The mobile smartphone wars are over. Everyone won.
At least, in terms of functionality and ease of use. Though I've been an iPhone advocate for years, this past week I've been using a loaner Nokia Lumia 928 running Windows Phone 8 and, well, I haven't missed my iPhone. That's not to say the Lumia is better, or that WP8 is better than iOS. They're not.
But for most people, most of the time, neither is better in any meaningful sense.
Mark Guim captures this well:
When I use a Lumia, I miss android. When I use android, I miss the iPhone. When I use an iPhone, I miss the Lumia.— Mark Guim (@markguim) May 26, 2013
In other words, we may actually be at a point when no mobile phone or platform is "best" in any meaningful sense; that it's all a matter of price and personal preference.
This shouldn't be surprising. Despite years of Apple's iPhone being demonstrably better than Google Android devices, people still bought Android phones in droves. Now that Android has caught up and, in some respects (Google Now, anyone?) surpassed the iPhone, Google is unlikely to relinquish its lead.
Hence, we're simply not destined to see a market equally split between Apple, Microsoft and Google, no matter Windows Phone 8 growth or any slippage from Android. According to a recent IDC Worldwide Quarterly Mobile Phone Tracker, Android rules the mobile roost, and will for a long, long time.
But for those people who don't keep score on market share, and simply want a great phone, the good news is that there are few bad choices. While the Lumia 928 is a bit bigger and heavier than I like, many have been buying larger Android devices and prefer them.
There are other things I love about the Lumia and the Windows software running on it.

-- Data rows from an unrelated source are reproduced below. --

Computed values

DFT-r2SCAN gives LiEuAsS₃ [P2₁/c] an electric field gradient V_zz at Li of -0.13 ×10²¹ V/m², an EFG asymmetry (Li) of 0.94, an absolute value of eQV_zz/h at the lithium nucleus of 0.129 MHz, a position of the highest-frequency peak in the lithium NQR spectrum of 0.073 MHz, an electric field gradient V_zz at Eu of 2.83 ×10²¹ V/m² and an EFG asymmetry (Eu) of 0.30.
r2SCAN+U shifted to the HSE06 gap gives NaCoF₄ [P2₁/c] an E_onset (direct absorption, α = 1/μm) of 4.44 eV, a calculated absorption onset energy minus bandgap of 0.01 eV, an E_onset (direct absorption, α = 10/μm) of 4.50 eV, a direct contribution to the absorption coefficient at 589 nm of 0.00 per μm and an ideal solar cell efficiency for a 0.5 μm thick absorber with direct absorption only of 0.0 %.
DFT-r2SCAN predicts that Y₂PSe [R3̄m] has a reflectance dip wavelength of 640 nm and a R at the reflectance dip of 9 %.
r2SCAN+rVV10 shifted to the HSE06 gap predicts that TiC₅H₅Cl₃ [P2₁/m] has an E_onset (direct absorption, α = 1/μm) of 3.78 eV, a calculated absorption onset energy minus bandgap of 0.01 eV, an E_onset (direct absorption, α = 10/μm) of 3.90 eV, a direct contribution to the absorption coefficient at 589 nm of 0.00 per μm and an ideal solar cell efficiency for a 0.5 μm thick absorber with direct absorption only of 0.3 %.
r2SCAN+rVV10 shifted to the HSE06 gap predicts that Ag2MnSiSe4 [Pmn21] has a n_a(589 nm) of 2.82, an index of refraction along b at a wavelength of 589 nm of 2.81 and a n_c(589 nm) of 2.88.
DFT-r2SCAN gives Hf₂RuGe₂ [P4/mbm] a volume per atom of 17.0 Å³/atom.
r2SCAN+rVV10 predicts that La₄Y₃ScTe₈ [R3̄m] has an interband part of Im ε(ω) at a photon energy of 0.5 eV of 13, an interband part of Im ε(ω) at a photon energy of 0.75 eV of 4.3, an interband part of Im ε(ω) at a photon energy of 1 eV of 3.1, an interband part of Im ε(ω) at a photon energy of 1.25 eV of 2.8, an interband part of Im ε(ω) at a photon energy of 1.5 eV of 2.9 and an interband part of Im ε(ω) at a photon energy of 2 eV of 3.2.
DFT-r2SCAN gives CaBiSc₂O₆ [R3] a formation energy per atom of -2.87 eV per atom.
DFT-r2SCAN gives Ba₂Pd₁₂P₇ [P3̄] a resistivity–mean free path product along the worst axis of 29.6 ×10⁻¹⁶ Ω m².
DFT-r2SCAN predicts that Ti2NbB6 [P6/mmm] has a D(E_F) of 0.22 per eV per atom.
DFT-r2SCAN gives Hf₂Zr₄C₃P₃ [C2/c] a formation energy per atom of -1.24 eV per atom.
DFT-r2SCAN gives CaMg₃GeN₄ [I4₁/a] a bulk-to-shear modulus ratio of 1.83, a longitudinal sound velocity of 7.54 km s⁻¹, a sound velocity v_T (shear mode) of 4.24 km s⁻¹, a mean sound velocity v_m of 4.72 km s⁻¹, a Debye temp. of 602 K and an amorphous limit of the lattice thermal conductivity of 1.6 W m⁻¹ K⁻¹.
r2SCAN+rVV10 gives Ba₆Pt₂P [C2/m] a calculated energy gap of 0.00 eV.
DFT-r2SCAN gives Mg₄PtSi₂ [R3̄m] an abs. cross section per particle volume (small sphere in water, 400–700 nm) of 13 μm²/μm³ and an abs. cross section per particle volume (small sphere in water, 700–1350 nm) of 12 μm²/μm³.
DFT-HSE06 predicts that Rb₂CaCuCl₅ [Cmc2₁] has a calculated minimum direct band gap of 4.08 eV and a calculated band gap including spin-orbit coupling of 4.02 eV.
DFT-r2SCAN predicts that Ba₃ScNb₂O₉ [P3̄m1] has a formation energy per atom of -3.31 eV per atom.
DFT-r2SCAN gives SrAl3AmO7 [Cmm2] a volume per atom of 13.3 Å³/atom.
DFT-r2SCAN predicts that CaAu₂GaSn [P4/nmm] has a spectral width of the indefinite-permittivity range of 0.00 eV and an interband ε_2 averaged over 800–2500 nm of 34.
DFT-r2SCAN gives cubic Mg₃As₂ [Ia3̄] an elastic stiffness constant C11 of 85.3 GPa, an elastic stiffness constant C12 of 39.1 GPa and an elastic stiffness constant C44 of 37.4 GPa.
DFT-r2SCAN predicts that CaBe2Ge2-type ThCo₂P₂ has an elastic stiffness constant C11 of 307 GPa, an elastic stiffness constant C12 of 98.6 GPa, an elastic stiffness constant C13 of 128 GPa, an elastic stiffness constant C33 of 305 GPa, an elastic stiffness constant C44 of 129 GPa and an elastic stiffness constant C66 of 87.6 GPa.
DFT-r2SCAN predicts that NaPu₂F₇ [R3̄m] has a formation energy per atom of -3.88 eV per atom.
DFT-r2SCAN predicts that ScMgPt2 [Fm-3m] has an interband part of Im ε(ω) at a photon energy of 3 eV of 5.8 and an interband part of Im ε(ω) at a photon energy of 5 eV of 8.8.
DFT-r2SCAN gives ordered LiHf₀.₅Zr₀.₅ON [P4/mmm] an atomization energy per atom with SOC of 6.07 eV per atom.
DFT-r2SCAN gives Sr₃AuGa [C2/m] a volume per atom of 35.9 Å³/atom.
DFT-r2SCAN gives YSc₂N [R3̄m] a 4d-projected local density of states at the Fermi level per eV per yttrium atom of 0.90, a 3d-projected local density of states at the Fermi level per eV per scandium atom of 0.91 and a 2p-projected local density of states at the Fermi level per eV per nitrogen atom of 0.035.
DFT-r2SCAN gives MgZrZn17 [R3m] an interband part of Im ε(ω) at a photon energy of 3 eV of 23 and an interband part of Im ε(ω) at a photon energy of 5 eV of 4.1.
DFT-r2SCAN predicts that Y₁₂Co₅Al [Immm] has a mean Bader charge on cobalt atoms of -2.03 e and a mean Bader charge on aluminum atoms of -2.44 e.
r2SCAN+rVV10 gives SrCaZnSbAs [Cmc2₁] an electric field gradient V_zz at Sb of -19.2 ×10²¹ V/m², an EFG asymmetry (Sb) of 0.73, an absolute value of eQV_zz/h at the antimony nucleus of 252 MHz, a position of the highest-frequency peak in the antimony NQR spectrum of 69.7 MHz, an electric field gradient V_zz at As of -12.7 ×10²¹ V/m² and an EFG asymmetry (As) of 0.67.
r2SCAN+U gives MgV₅O₁₂ [P1] a volume per atom of 10.6 Å³/atom.
DFT-r2SCAN gives Mg₂TiIr₂ [Cmmm] a mean Bader charge on magnesium atoms of 1.31 e, a mean Bader charge on titanium atoms of 1.61 e and a mean Bader charge on iridium atoms of -2.11 e.
DFT-r2SCAN gives CuGaAl₄ [C2/m] a d_NN(Ga–Al) of 2.68 Å and a d_NN(Cu–Al) of 2.71 Å.
r2SCAN + spin-orbit coupling predicts that Heusler Pd₂MnSb [Fm3̄m] has a spin magnetization of 0.79 T. In the lab, Pd2MnSb (Fm-3m) shows a net moment of 1.1 μB/atom.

Pictures, for one, look better. That said, while Nokia makes much of its low-light camera performance, I didn't find that the camera worked much better in low light than my iPhone. Both were pretty bad.

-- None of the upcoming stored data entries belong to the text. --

Simulation summary

Ca3WO6 [P21/c], -0.8% biaxial strain in the (001) plane | PBE | mean electron effective mass: 1.17 m_e
ordered Cd0.5Hg0.5Br2, 2D sheet, uniaxial strain of +0.8% in the sheet plane, transverse to the shortest primitive vector | PBE | lattice constant a: 4.081 Å | lattice constant b: 7.169 Å | mean distance to the nearest neighbour: 2.835 Å | height between the outermost atoms: 3.159 Å | shortest distance from Br to its first shell of neighbours: 2.821 Å | longest distance from Br to its first shell of neighbours: 2.903 Å
cubic titanium (Ti) [#229] | PBEsol (remark: doubtful: the cell is unstable against strain in DFT) | elastic constant C11: 100.8 GPa | elastic constant C12: 119.5 GPa | elastic constant C44: 39.19 GPa
tetragonal ordered Sn0.5Ge0.25Si0.25 [#115] | r²SCAN (remark: without LO-TO splitting) | highest zone-center phonon frequency: 341 cm-1
rhombohedral Al6 Ga1 P7 [#160] | GFN1-xTB (tight binding) | volume: 21.6 Å³/atom
cubic anhydrous calcium sulfate (CaSO4) [#216] | PBE (remark: without LO-TO splitting) | highest zone-center phonon frequency: 1070 cm-1; vs expt.: CaSO4 (Cmcm): highest zone-centre phonon = 1160 cm⁻¹ (Raman)
rhombohedral indium metal (In) [#166] | LDA (remark: doubtful) | mean Fermi velocity: 11.11 10⁵ m/s
tetragonal ordered Cd0.2Hg0.8Te [#119] | PBE | bulk modulus: 34 GPa
hexagonal cadmium germanium nitride (CdGeN2) [#187] | r²SCAN+rVV10 | density of states within about 0.2 eV of the Fermi level: 0.517 states/eV per atom
tetragonal K2 Mg5 Sn3 [#139] | LDA | formation energy: -0.27 eV/atom
orthorhombic As2 Ga2 In1 P1 [#44] | HSE06@PBE | calculated smallest direct gap: 1.230 eV
Pb2HfTiO6 [Pmm2] | PBE | lattice constant a: 4.054 Å | lattice constant b: 8.012 Å | lattice constant c: 4.288 Å | density: 8.786 g/cm³ | mean distance to the nearest neighbour: 2.054 Å
SnGeAs2 [I-42d] | PBE | density of states within about 0.2 eV of the Fermi level: 0.297 states/eV per atom
monoclinic ordered Ge0.25Si0.75O2 [#5], +2.4% equibiaxial strain in (001), other strain components zero | SCAN | hole mass (harmonic mean over directions): 2.408 m_e
trigonal ordered ZnS0.5Se0.5 [#156], pressurized to 1.5 GPa | PBEsol | lattice constant a: 3.854 Å | lattice constant c: 6.340 Å | density: 4.923 g/cm³ | mean distance to the nearest neighbour: 2.336 Å | shortest distance from Zn to its first shell of neighbours: 2.305 Å | longest distance from Zn to its first shell of neighbours: 2.429 Å
cubic Ca1 O4 Rh2 [#227], strained +3% in shear between [001] and [110] | PET-OMat-S+D3(BJ) (machine-learned potential) | energy relative to the unstrained cell: 1.588 meV/atom | shear stress: 1.492 GPa
zinc-blende GaN [F-43m] | GFN1-xTB (tight binding) | volume: 12.9 Å³/atom; vs expt.: GaN (P63mc): volume = 11.52 Å³/atom (diffraction)
monoclinic ordered WS1.25Se0.75 [#8], -0.5% [001] uniaxial strain | GFN1-xTB (tight binding) (remark: doubtful) | mean electron effective mass: 0.89 m_e
monoclinic N7 W3 Zr4 [#12] | LDA | density of states within about 0.4 eV of the Fermi level: 0.269 states/eV per atom
rhombohedral Au4 Fe1 [#166] | PBE+rVV10L | net magnetic moment: 0.60 μB/atom; vs expt.: Au4 Fe1 (alloy, Fm-3m): saturation moment per atom = 0.52 μB (saturation magnetisation at 5 K)
Fe2CoNi [P-6m2] | PBEsol | density of states within about 0.2 eV of the Fermi level: 1.438 states/eV per atom | mean Fermi velocity: 2.177 10⁵ m/s | spin polarisation near the Fermi level: -6.04 % | largest spin moment on one atom: 2.039 μB
trigonal ordered Sn0.125Si0.875C [#156], strained +4.5% in shear between [0001] and [1-100] | GFN1-xTB (tight binding) | calculated smallest direct gap: 2.591 eV
ThCr2Si2-type BaNi2As2, -2.4% [110] uniaxial strain | PBEsol | lattice constant a: 4.029 Å | lattice constant c: 11.85 Å | density: 6.986 g/cm³ | mean distance to the nearest neighbour: 2.529 Å | shortest distance from Ni to its first shell of neighbours: 2.328 Å | longest distance from Ni to its first shell of neighbours: 2.328 Å; vs expt.: unstrained BaNi2As2 (I4/mmm): a = 4.141, c = 11.642 Å (single crystal, 295 K, single-crystal X-ray diffraction)
MgO [Fm-3m], at 10 GPa | PBEsol | calculated smallest direct gap: 5.203 eV; vs expt.: MgO (Fm-3m) at ambient pressure: band gap = 7.8 eV
Cl4 Mn1 Ni1, 2D sheet | PBEsol | largest spin moment on one atom: 4.405 μB
monoclinic ordered Mg0.5Zn0.5O [#8] | PBEsol | volume: 11.8 Å³/atom
Ru2Ir2Cu3Al7 [P4mm] | PBE | lattice constant a: 3.019 Å | lattice constant c: 20.75 Å | density: 8.482 g/cm³ | mean distance to the nearest neighbour: 2.572 Å | shortest distance from Ir to its first shell of neighbours: 2.566 Å | longest distance from Ir to its first shell of neighbours: 3.026 Å
tetragonal ordered W0.5Mo0.5O3 [#103], -1% (100) biaxial strain | CHGNet 0.3.0 (machine-learned potential) | lowest optical phonon at the zone centre (negative if imaginary): -99.51 cm⁻¹
tetragonal lithium calcium orthosilicate (Li2CaSiO4) [#121], pressurized to 10 GPa | GW (G0W0 from PBE) | calculated band gap: 8.59 eV
tetragonal Cu4 S4 Ti1 [#121] | HSE03 | calculated smallest direct gap: 2.554 eV
CaCu2O2 [I41/amd], -1.6% uniaxial strain along [110] | MACE-MPA-0 (machine-learned potential) | energy relative to the unstrained cell: 0.676 meV/atom | uniaxial stress, positive in tension: -1.003 GPa
rhombohedral C2 Si1 Ti1 [#160] | MACE-MPA-0 (machine-learned potential) | formation energy: -0.07 eV/atom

I also loved the deep integration of Twitter and Facebook into Windows. When I looked at photos, it pulled in Facebook and Twitter updates, making it simple to reply. I've been off Facebook for months now, and it was so seamless to reply to friends' photos that I actually got a few "Wait! I thought you were off FB?" responses. I am. Where Windows ends and Facebook begins is pretty blurred in WP8.
Again, this doesn't mean you need to dump whatever phone you have and rush out to buy a Nokia Lumia. Or a Samsung Galaxy. Or an Apple iPhone. What it does mean is that you're unlikely to miss your old phone much if you do choose to switch for whatever reason.
Yes, if you persist in using Apple's Maps app, you're going to notice a huge improvement moving to either Nokia or an Android device (or, for that matter, Google Maps on your iPhone). I set Google Maps and Nokia's Drive+ side-by-side on a trip out to visit my grandparents graves on Saturday and found that while both delivered slightly different directions, both were accurate and got me to the right location. (That said, I was pulling my hair out when the Lumia kept nagging me to slow down. I figured out how to turn off this safety feature and from then on was fine.)
Even music, which has been the primary reason I've stuck with the iPhone, automatically synced with Windows using a simple Windows utility. Yes, there were some older Apple music files that Windows can't move due to DRM restrictions, but most of my music made the transition without a hitch. And given that Nokia phones come with a Pandora-esque all-you-can-eat Nokia Music, not to mention availability of other cloud music offerings like Spotify, some may find the desire to move old music files quaint.
Indeed, the more mobile services move to the cloud, the less lock-in there is on any particular device, and the easier it is to move between operating systems and hardware devices.
In short, the smartphone wars are over. Users won.